#### AIM OF THE EXERCISE:
All that is wanted is an exact copy of the line containing "out | 2.95 |" and the lines after it, through the end of the records.

[[ DATA RECORDS open ]]

DFT results

Co-site Ni (NiCo) (11-fold site) in Co6CaAs4 [#187] (1 out of 18) was studied in r²SCAN, where its mean density of states in a window of roughly ±0.4 eV centred on EF equals 0.655 states/eV per atom. The (110) surface of Pb4SnS5 [I4/m] (6.6 Å film) was studied in r2SCAN+rVV10, where its ionization potential (IP) equals 4.20 eV. Within r²SCAN, a slab model of the (100) surface of Ga2Ru2La2C (approximately 13 Å thick, indexed in the ordered unit cell, with Al on the outermost Ga sites) is found to have an E_vac − EF of 3.67 eV. Within HSE03, a slab model of the (0001) surface of Zn3Au3Ca (approximately 10 Å thick, indexed in the ordered unit cell, with La on the outermost Ca sites) is found to have an E_vac − EF of 3.16 eV.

{"compound": "orthorhombic perovskite GdGaO3", "method": "Meep, on r2SCAN with the gap of HSE06", "extinction ratio of the wire-grid polariser at a wavelength of 193 nm [dB]": 15.0, "wire-grid polarizer transmittance at 193 nm [%]": 36}
{"compound": "CdZn4O5", "space_group": "I-4m2, #119", "method": "r2SCAN", "λ (r2SCAN, electron doping of 0.1 e/atom)": 0.85, "ω_log (r2SCAN, electron doping of 0.1 e/atom) [meV]": 7.7, "superconducting critical temperature Tc at an electron doping of 0.1 per atom (anisotropic theory, r2SCAN) [K]": 6.2, "r2SCAN superconducting Tc for n-type doping of 0.1 electrons/atom [K]": 4.1}
{"compound": "Al4CO4", "space_group": "Cmc2_1, #36", "system": "temperature: 300, grain: 55", "method": "r2SCAN", "lattice thermal conductivity along [001] at 300 K obtained by solving the BTE with r2SCAN force constants [W/m-K]": 46.28}
{"compound": "SrPtO3", "space_group": "Cmcm, #63", "method": "HSE06", "theoretical minimum direct energy gap [eV]": 2.89, "density ρ [g cm⁻³]": 8.91, "decomposition energy (negative if stable) [meV/atom]": 21}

First-principles data

LiAsSe2 (space group C2/m) was studied in DFT (PBEsol), where its formation energy equals -0.55 eV per atom.
Within rev-vdW-DF2, Ga4Tl4SSe7 (space group Pm) is found to have a shortest distance from S to its first shell of neighbours of 2.612 Å and a longest distance from S to its first shell of neighbours of 2.612 Å.
Within B3LYP, TiGeO4 (space group Cmmm) (-1% (100) biaxial strain) is found to have a calculated band gap of 3.11 eV.
Within GFN1-xTB (tight binding), Ag (space group Fm-3m) is found to have a shear modulus (Hill average) of 22.85 GPa, a Young's modulus (Hill average) of 64.21 GPa, an elastic constant C11 of 131.0 GPa, an elastic constant C12 of 103.0 GPa, an elastic constant C44 of 31.75 GPa and a Poisson's ratio (Hill average) of 0.405. Measurements on it find a shear modulus of 28 GPa (fcc), a Young's modulus of 82.7 GPa (fcc), a C11 of 120 GPa (fcc, single crystal, 298 K), a C12 of 93 GPa (cubic, single crystal, 298 K, adiabatic), a C44 of 46.1 GPa and a Poisson's ratio of 0.37 (fcc, annealed).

Calculated properties

| crystal | space group | case | experiment | theory | remark | calculated least direct gap [eV] |
|---|---|---|---|---|---|---|
| sillenite-type Bi12TiO20 | - | on the r2SCAN structure | - | G₀W₀@PBE | - | 3.91 |
| perite PbBiO2Cl | - | on the r2SCAN structure | optical gap 2.45 eV (at an unstated temperature, by diffuse reflectance, on a powder) | HISS | - | 3.55 |
| olivine Tm2ZnS4 | - | on the r2SCAN structure | band gap 3.6 eV (olivine type) | HISS | 4f levels left out | 3.83 |
| half-Heusler titanium cobalt antimonide | - | - | - | HSEsol | - | 2.51 |
| NaBaP3O9 | P2_12_12_1, No. 19 | on the r2SCAN structure | - | HSE06 hybrid DFT | - | 7.46 |
| Mg3Al2Si3O12 | Ia-3d | on the r2SCAN structure | band gap 8.7 eV (pyrope, 300 K, normal-incidence specular reflectance) | an optimally tuned hybrid | - | 8.92 |
| Bi2CdS4 | C2/m, No. 12 | on the r2SCAN+rVV10 structure | - | G₀W₀@HSE06 | - | 2.29 |
| stannite-type CZTSe | - | on the r2SCAN structure | Cu2ZnSnSe4 (I-4): band gap 1.0 eV (direct) | HSE06 with spin-orbit coupling | - | 0.53 |
| NaInO2 (sodium indate) | R-3m, No. 166 | - | band gap 3.9 eV (powder) | BLYP | - | 1.91 |
| CdIn2S4 (cadmium indium sulfide) | Fd-3m, No. 227 | - | smallest direct gap 2.62 eV (300 K, absorption) | HSE06 hybrid DFT | - | 2.37 |
| 1T-PtS2 | P-3m1 | on the r2SCAN+rVV10 structure | - | DD-r²SCANH with spin-orbit coupling | - | 1.44 |
| MgB4 (magnesium tetraboride) | Pnma, No. 62 | - | - | optB88-vdW | - | 0.71 |
| CoBr2 | P-3m1 | - | CoBr2 (P-3m1): band gap 3.0 eV (film, 1 layer, scanning tunnelling spectroscopy) | revPBE | it relaxed far from the starting structure | 0.57 |
| α-tellurium dioxide | P4_12_12, No. 92 | - | smallest direct gap 3.79 eV (alpha-TeO2 (paratellurite), powder, diffuse reflectance spectroscopy) | HSE06, corrected for spin-orbit coupling | - | 4.09 |
| TlBiTe2 | R-3m | on the r2SCAN+rVV10 structure | - | CAM-B3LYP | - | 2.66 |
| BaHo2CuO5 | Pnma | - | - | BLYP | 4f levels left out | 0.84 |
| RuO2 (ruthenium dioxide) | Pa-3, No. 205 | - | - | HSE06 hybrid DFT | - | 1.46 |
| Ba6BiB3S12 | P2_1/c, No. 14 | on the r2SCAN+rVV10 structure | - | HISS | - | 3.83 |
| cubic calcium zirconate | - | - | - | PBE0 | - | 6.09 |
| In4Te3 (tetraindium tritelluride) | Pnnm, No. 58 | on the r2SCAN+rVV10 structure | band gap 0.48 eV (In4Se3 type, orthorhombic, direct) | r²SCAN0 | - | 1.18 |
| Cd4P2I3 | Pbca, No. 61 | on the r2SCAN+rVV10 structure | - | LC-ωPBE | - | 7.08 |
| spinel cadmium chromium selenide | - | - | optical gap 1.32 eV (spinel, absorption edge) | PBE0 | - | 2.29 |
| CsSbS2 | P21/c | on the r2SCAN+rVV10 structure | - | QSGW | - | 3.76 |
| orthorhombic molybdenum trioxide | - | on the r2SCAN+rVV10 structure | MoO3 (orthorhombic alpha-MoO3, Pnma): smallest direct gap 3.2 eV (nanostructure, diffuse reflectance spectroscopy) | QSGW with the vertex | - | 5.37 |
| mullite-type Bi2Ga4O9 | - | - | band gap 2.75 eV (powder) | HSE06, corrected for spin-orbit coupling | - | 4.23 |
| Si2ON2 | Cmc21 | - | - | RPBE | - | 4.92 |
| vacancy-ordered double perovskite Cs2TeBr6 | Fm-3m | - | - | HSE06+D3 | - | 2.83 |
| Ba2SmInTe5 | Cmc2_1, No. 36 | on the r2SCAN+rVV10 structure | - | DD-RSH-CAM | 4f levels left out | 1.60 |
| rhombohedral Sb2Te3 | R-3m | on the r2SCAN+rVV10 structure | - | HISS | - | 0.56 |
| BiCu3S3 | P2_12_12_1, No. 19 | - | BiCu3S3 (P212121): smallest direct gap 1.18 eV (film, 80 K, optical absorption onset) | HSE06, corrected for spin-orbit coupling | - | 1.47 |
| Sm2Mn3Sb4S12 | C2/m, No. 12 | - | optical gap 1.5 eV | r²SCAN0 | 4f levels left out | 2.95 |
| Rb3Sb2Br9 | P-3m1, No. 164 | - | optical gap 2.48 eV (at an unstated temperature) | r²SCAN+rVV10, corrected for spin-orbit coupling | - | 1.87 |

[[ DATA RECORDS closed ]]

#### RESPONSE TO THIS EXERCISE:
| Sm2Mn3Sb4S12 | C2/m, No. 12 | - | optical gap 1.5 eV | r²SCAN0 | 4f levels left out | 2.95 |
| Rb3Sb2Br9 | P-3m1, No. 164 | - | optical gap 2.48 eV (at an unstated temperature) | r²SCAN+rVV10, corrected for spin-orbit coupling | - | 1.87 |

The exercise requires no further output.